REQUIREMENT ::
The required answer is each line in the entries below where "energy" occurs.

(Data items)

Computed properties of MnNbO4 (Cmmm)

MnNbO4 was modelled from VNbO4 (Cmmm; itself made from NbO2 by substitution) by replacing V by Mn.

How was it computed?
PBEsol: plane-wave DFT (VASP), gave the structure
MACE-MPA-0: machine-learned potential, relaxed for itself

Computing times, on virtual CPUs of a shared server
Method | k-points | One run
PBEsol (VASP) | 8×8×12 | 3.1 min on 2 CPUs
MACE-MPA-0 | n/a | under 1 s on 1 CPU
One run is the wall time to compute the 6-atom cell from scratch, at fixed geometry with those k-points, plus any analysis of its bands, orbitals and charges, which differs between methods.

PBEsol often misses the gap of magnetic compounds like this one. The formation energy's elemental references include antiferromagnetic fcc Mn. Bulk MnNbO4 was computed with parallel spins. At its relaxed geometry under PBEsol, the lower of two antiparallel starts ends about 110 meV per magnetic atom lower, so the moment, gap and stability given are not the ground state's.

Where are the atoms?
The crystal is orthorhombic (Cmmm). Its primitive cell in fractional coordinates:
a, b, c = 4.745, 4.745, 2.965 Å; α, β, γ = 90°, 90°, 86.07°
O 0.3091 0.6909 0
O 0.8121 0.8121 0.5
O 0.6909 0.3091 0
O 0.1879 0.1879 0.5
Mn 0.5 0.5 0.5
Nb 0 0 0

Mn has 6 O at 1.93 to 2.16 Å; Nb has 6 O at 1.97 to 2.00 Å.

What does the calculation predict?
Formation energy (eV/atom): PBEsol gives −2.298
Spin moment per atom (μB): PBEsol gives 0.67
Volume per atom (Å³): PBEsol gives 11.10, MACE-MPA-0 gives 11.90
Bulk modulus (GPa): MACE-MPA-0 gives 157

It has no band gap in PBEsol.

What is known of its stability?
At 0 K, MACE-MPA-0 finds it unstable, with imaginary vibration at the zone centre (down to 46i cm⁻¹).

YOUR RESPONSE ::
PBEsol often misses the gap of magnetic compounds like this one. The formation energy's elemental references include antiferromagnetic fcc Mn. Bulk MnNbO4 was computed with parallel spins. At its relaxed geometry under PBEsol, the lower of two antiparallel starts ends about 110 meV per magnetic atom lower, so the moment, gap and stability given are not the ground state's.
Formation energy (eV/atom): PBEsol gives −2.298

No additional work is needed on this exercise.